Task description.
Here the whole listing must be retyped exactly, with no line omitted.

Information shown.
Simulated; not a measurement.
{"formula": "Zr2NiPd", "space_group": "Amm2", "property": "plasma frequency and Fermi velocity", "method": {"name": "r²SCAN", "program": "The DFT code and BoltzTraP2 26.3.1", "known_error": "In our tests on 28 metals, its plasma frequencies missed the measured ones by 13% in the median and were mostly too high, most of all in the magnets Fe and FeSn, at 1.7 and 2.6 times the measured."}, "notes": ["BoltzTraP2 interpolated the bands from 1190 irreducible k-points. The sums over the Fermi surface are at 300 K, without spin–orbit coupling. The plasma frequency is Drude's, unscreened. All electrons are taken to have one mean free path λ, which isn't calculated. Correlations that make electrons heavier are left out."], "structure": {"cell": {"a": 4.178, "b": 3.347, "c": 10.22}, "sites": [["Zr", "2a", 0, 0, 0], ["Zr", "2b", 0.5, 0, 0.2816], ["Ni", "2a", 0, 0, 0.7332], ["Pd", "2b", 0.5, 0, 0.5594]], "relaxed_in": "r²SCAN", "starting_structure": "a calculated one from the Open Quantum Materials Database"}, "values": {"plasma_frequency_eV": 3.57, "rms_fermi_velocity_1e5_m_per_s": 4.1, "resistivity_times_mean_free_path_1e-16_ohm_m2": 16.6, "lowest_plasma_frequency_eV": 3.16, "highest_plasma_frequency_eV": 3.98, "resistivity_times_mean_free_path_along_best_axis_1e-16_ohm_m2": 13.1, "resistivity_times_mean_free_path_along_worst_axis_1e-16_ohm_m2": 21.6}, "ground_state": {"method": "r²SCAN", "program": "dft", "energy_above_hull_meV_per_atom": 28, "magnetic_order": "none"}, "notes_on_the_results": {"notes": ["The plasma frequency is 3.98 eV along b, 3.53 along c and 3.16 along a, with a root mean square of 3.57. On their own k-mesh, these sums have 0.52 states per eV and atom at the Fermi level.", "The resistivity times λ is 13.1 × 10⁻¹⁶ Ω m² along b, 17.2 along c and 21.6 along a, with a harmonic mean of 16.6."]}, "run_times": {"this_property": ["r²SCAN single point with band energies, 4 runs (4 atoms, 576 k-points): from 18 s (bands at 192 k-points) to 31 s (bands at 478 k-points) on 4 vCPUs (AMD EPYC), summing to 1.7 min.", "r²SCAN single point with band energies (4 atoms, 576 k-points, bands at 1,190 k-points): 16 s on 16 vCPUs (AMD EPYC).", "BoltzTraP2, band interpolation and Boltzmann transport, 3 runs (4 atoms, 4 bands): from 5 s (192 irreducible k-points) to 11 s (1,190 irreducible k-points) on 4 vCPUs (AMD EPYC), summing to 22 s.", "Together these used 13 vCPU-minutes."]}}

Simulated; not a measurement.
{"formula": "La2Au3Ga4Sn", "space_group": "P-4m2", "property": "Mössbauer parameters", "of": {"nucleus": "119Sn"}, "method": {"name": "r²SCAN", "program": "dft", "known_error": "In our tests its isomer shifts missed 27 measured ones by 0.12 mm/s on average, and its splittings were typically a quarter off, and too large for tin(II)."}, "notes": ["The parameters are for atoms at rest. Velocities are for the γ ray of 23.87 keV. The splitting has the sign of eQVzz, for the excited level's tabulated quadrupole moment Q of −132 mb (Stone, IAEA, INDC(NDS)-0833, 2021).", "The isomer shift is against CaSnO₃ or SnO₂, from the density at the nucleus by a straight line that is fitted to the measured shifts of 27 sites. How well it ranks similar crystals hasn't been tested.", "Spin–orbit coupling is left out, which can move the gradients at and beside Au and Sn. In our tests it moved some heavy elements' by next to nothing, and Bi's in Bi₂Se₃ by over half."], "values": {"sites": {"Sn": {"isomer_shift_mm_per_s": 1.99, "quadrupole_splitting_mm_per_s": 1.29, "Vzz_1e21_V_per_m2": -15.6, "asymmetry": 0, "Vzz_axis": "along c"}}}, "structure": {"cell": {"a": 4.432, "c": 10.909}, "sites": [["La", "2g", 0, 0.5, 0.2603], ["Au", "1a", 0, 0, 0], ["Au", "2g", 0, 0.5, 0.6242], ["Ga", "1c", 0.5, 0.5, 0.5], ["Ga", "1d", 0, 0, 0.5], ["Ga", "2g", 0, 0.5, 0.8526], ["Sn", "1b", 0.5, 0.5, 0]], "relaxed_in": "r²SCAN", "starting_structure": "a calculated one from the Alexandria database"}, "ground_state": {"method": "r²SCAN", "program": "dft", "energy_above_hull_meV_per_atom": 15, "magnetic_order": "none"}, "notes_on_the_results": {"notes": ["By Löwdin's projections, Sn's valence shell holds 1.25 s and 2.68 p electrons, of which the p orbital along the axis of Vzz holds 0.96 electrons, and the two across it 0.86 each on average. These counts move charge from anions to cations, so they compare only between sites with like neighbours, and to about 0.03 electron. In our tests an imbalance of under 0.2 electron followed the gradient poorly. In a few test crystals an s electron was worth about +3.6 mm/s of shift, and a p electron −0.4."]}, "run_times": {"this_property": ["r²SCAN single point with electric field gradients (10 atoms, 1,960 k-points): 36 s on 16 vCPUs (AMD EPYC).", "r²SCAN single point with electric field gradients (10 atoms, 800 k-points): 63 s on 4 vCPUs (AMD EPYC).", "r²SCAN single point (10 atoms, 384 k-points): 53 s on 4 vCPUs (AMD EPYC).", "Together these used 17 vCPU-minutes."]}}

Response below.
Simulated; not a measurement.
{"formula": "Zr2NiPd", "space_group": "Amm2", "property": "plasma frequency and Fermi velocity", "method": {"name": "r²SCAN", "program": "The DFT code and BoltzTraP2 26.3.1", "known_error": "In our tests on 28 metals, its plasma frequencies missed the measured ones by 13% in the median and were mostly too high, most of all in the magnets Fe and FeSn, at 1.7 and 2.6 times the measured."}, "notes": ["BoltzTraP2 interpolated the bands from 1190 irreducible k-points. The sums over the Fermi surface are at 300 K, without spin–orbit coupling. The plasma frequency is Drude's, unscreened. All electrons are taken to have one mean free path λ, which isn't calculated. Correlations that make electrons heavier are left out."], "structure": {"cell": {"a": 4.178, "b": 3.347, "c": 10.22}, "sites": [["Zr", "2a", 0, 0, 0], ["Zr", "2b", 0.5, 0, 0.2816], ["Ni", "2a", 0, 0, 0.7332], ["Pd", "2b", 0.5, 0, 0.5594]], "relaxed_in": "r²SCAN", "starting_structure": "a calculated one from the Open Quantum Materials Database"}, "values": {"plasma_frequency_eV": 3.57, "rms_fermi_velocity_1e5_m_per_s": 4.1, "resistivity_times_mean_free_path_1e-16_ohm_m2": 16.6, "lowest_plasma_frequency_eV": 3.16, "highest_plasma_frequency_eV": 3.98, "resistivity_times_mean_free_path_along_best_axis_1e-16_ohm_m2": 13.1, "resistivity_times_mean_free_path_along_worst_axis_1e-16_ohm_m2": 21.6}, "ground_state": {"method": "r²SCAN", "program": "dft", "energy_above_hull_meV_per_atom": 28, "magnetic_order": "none"}, "notes_on_the_results": {"notes": ["The plasma frequency is 3.98 eV along b, 3.53 along c and 3.16 along a, with a root mean square of 3.57. On their own k-mesh, these sums have 0.52 states per eV and atom at the Fermi level.", "The resistivity times λ is 13.1 × 10⁻¹⁶ Ω m² along b, 17.2 along c and 21.6 along a, with a harmonic mean of 16.6."]}, "run_times": {"this_property": ["r²SCAN single point with band energies, 4 runs (4 atoms, 576 k-points): from 18 s (bands at 192 k-points) to 31 s (bands at 478 k-points) on 4 vCPUs (AMD EPYC), summing to 1.7 min.", "r²SCAN single point with band energies (4 atoms, 576 k-points, bands at 1,190 k-points): 16 s on 16 vCPUs (AMD EPYC).", "BoltzTraP2, band interpolation and Boltzmann transport, 3 runs (4 atoms, 4 bands): from 5 s (192 irreducible k-points) to 11 s (1,190 irreducible k-points) on 4 vCPUs (AMD EPYC), summing to 22 s.", "Together these used 13 vCPU-minutes."]}}

Simulated; not a measurement.
{"formula": "La2Au3Ga4Sn", "space_group": "P-4m2", "property": "Mössbauer parameters", "of": {"nucleus": "119Sn"}, "method": {"name": "r²SCAN", "program": "dft", "known_error": "In our tests its isomer shifts missed 27 measured ones by 0.12 mm/s on average, and its splittings were typically a quarter off, and too large for tin(II)."}, "notes": ["The parameters are for atoms at rest. Velocities are for the γ ray of 23.87 keV. The splitting has the sign of eQVzz, for the excited level's tabulated quadrupole moment Q of −132 mb (Stone, IAEA, INDC(NDS)-0833, 2021).", "The isomer shift is against CaSnO₃ or SnO₂, from the density at the nucleus by a straight line that is fitted to the measured shifts of 27 sites. How well it ranks similar crystals hasn't been tested.", "Spin–orbit coupling is left out, which can move the gradients at and beside Au and Sn. In our tests it moved some heavy elements' by next to nothing, and Bi's in Bi₂Se₃ by over half."], "values": {"sites": {"Sn": {"isomer_shift_mm_per_s": 1.99, "quadrupole_splitting_mm_per_s": 1.29, "Vzz_1e21_V_per_m2": -15.6, "asymmetry": 0, "Vzz_axis": "along c"}}}, "structure": {"cell": {"a": 4.432, "c": 10.909}, "sites": [["La", "2g", 0, 0.5, 0.2603], ["Au", "1a", 0, 0, 0], ["Au", "2g", 0, 0.5, 0.6242], ["Ga", "1c", 0.5, 0.5, 0.5], ["Ga", "1d", 0, 0, 0.5], ["Ga", "2g", 0, 0.5, 0.8526], ["Sn", "1b", 0.5, 0.5, 0]], "relaxed_in": "r²SCAN", "starting_structure": "a calculated one from the Alexandria database"}, "ground_state": {"method": "r²SCAN", "program": "dft", "energy_above_hull_meV_per_atom": 15, "magnetic_order": "none"}, "notes_on_the_results": {"notes": ["By Löwdin's projections, Sn's valence shell holds 1.25 s and 2.68 p electrons, of which the p orbital along the axis of Vzz holds 0.96 electrons, and the two across it 0.86 each on average. These counts move charge from anions to cations, so they compare only between sites with like neighbours, and to about 0.03 electron. In our tests an imbalance of under 0.2 electron followed the gradient poorly. In a few test crystals an s electron was worth about +3.6 mm/s of shift, and a p electron −0.4."]}, "run_times": {"this_property": ["r²SCAN single point with electric field gradients (10 atoms, 1,960 k-points): 36 s on 16 vCPUs (AMD EPYC).", "r²SCAN single point with electric field gradients (10 atoms, 800 k-points): 63 s on 4 vCPUs (AMD EPYC).", "r²SCAN single point (10 atoms, 384 k-points): 53 s on 4 vCPUs (AMD EPYC).", "Together these used 17 vCPU-minutes."]}}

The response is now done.